### What needs to be done
Using the article on the arrests of human rights activists, answer these questions briefly.
(a) Which four places are named as having police controlled by the BJP or its allies?
(b) How much breathing space does the Supreme Court give?
(c) By what means does the writer occasionally correspond with some of the arrested persons?

### Passage for review
___

If the motive of the police of Maharashtra, Delhi, Haryana and Telangana, controlled by the BJP or its allies, was to totally silence the silent majority, it succeeded. The nation-wide protest on the arrest of five senior human rights activists came from the usual suspects, their colleagues in India’s vibrant but not very large civil society, and from leaders of Opposition political parties. The rest, among them religious heads, senior celebrities in arts and sports, are silent. The middle-class watches with grim fascination, wondering who will be next, knowing it could well be them, but too scared to come out on to the streets. The Supreme Court gives a week’s breathing space, but it may not be enough.
By way of a declaration, I must admit I know several, but not all, of the persons arrested by the police in this August crackdown. Some are friends, and some I correspond with on email, occasionally, as part of the loosely knit band of human rights defenders across the country. Among them are lawyers, doctors, teachers, journalists, Marxist atheists, religious people, and men and women so non-descript many had not heard of them outside their own circles till the police struck.

___

### Data supplied
Machine-learning estimates, not calculations

With ML-predicted HSE, we obtain for the C$_{N}$–Li$_{i}$ center in 2H-AlN a complex binding energy for neutral pair from neutral constituents (positive = bound) of 4.9 eV.

With surrogate HSE, we obtain for the Al$_{Si}$–V$_{Si}$ center in tetragonal Hf1 O4 Si1 (space group I4$_1$/amd) a complex binding energy for n-type limit, E$_F$ = E$_c$ (positive = bound) of -1.19 eV.

Calculations on the Lu$_{Zn}$–O$_{S}$ center in zinc-blende ZnS with ML-estimated HSE yield a complex binding energy for neutral pair from neutral constituents (positive = bound) of 0.65 eV.

Calculations on the Li$_{i}$–Ni$_{i}$ center in monoclinic ZrO$_2$ (space group P2$_1$/c) with ML-estimated HSE yield a complex binding energy for Li$_{i}^{1+}$ + Ni$_{i}^{2+}$ ⇌ (Li$_{i}$-Ni$_{i}$)$^{3+}$ (positive = bound) of -0.18 eV.

Calculations on Zn on Ga's site next to interstitial Co in zinc-blende GaAs (space group F-43m) with estimated HSE yield a complex binding energy for p-type limit, E$_F$ = E$_v$ (positive = bound) of 0.45 eV.

Calculations on Be on Al's site next to K on Al's site in zinc-blende AlAs (space group F-43m) with surrogate HSE yield a complex binding energy for p-type limit, E$_F$ = E$_v$ (positive = bound) of 0.92 eV.

Calculations on the Mg$_{B}$–V$_{B}$ center in c-BAs with ML-HSE yield a complex binding energy for Mg$_{B}^{1-}$ + V$_{B}^{0}$ + h⁺ ⇌ (Mg$_{B}$-V$_{B}$)$^{0}$ (positive = bound) of 1.18 eV.

With ML-predicted HSE, we obtain for the F$_{O}$–Fe$_{i}$ center in rutile SnO$_2$ a complex binding energy for neutral pair from neutral constituents (positive = bound) of 0.2 eV.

___

### Response below
(a) Maharashtra, Delhi, Haryana and Telangana
(b) A week
(c) Email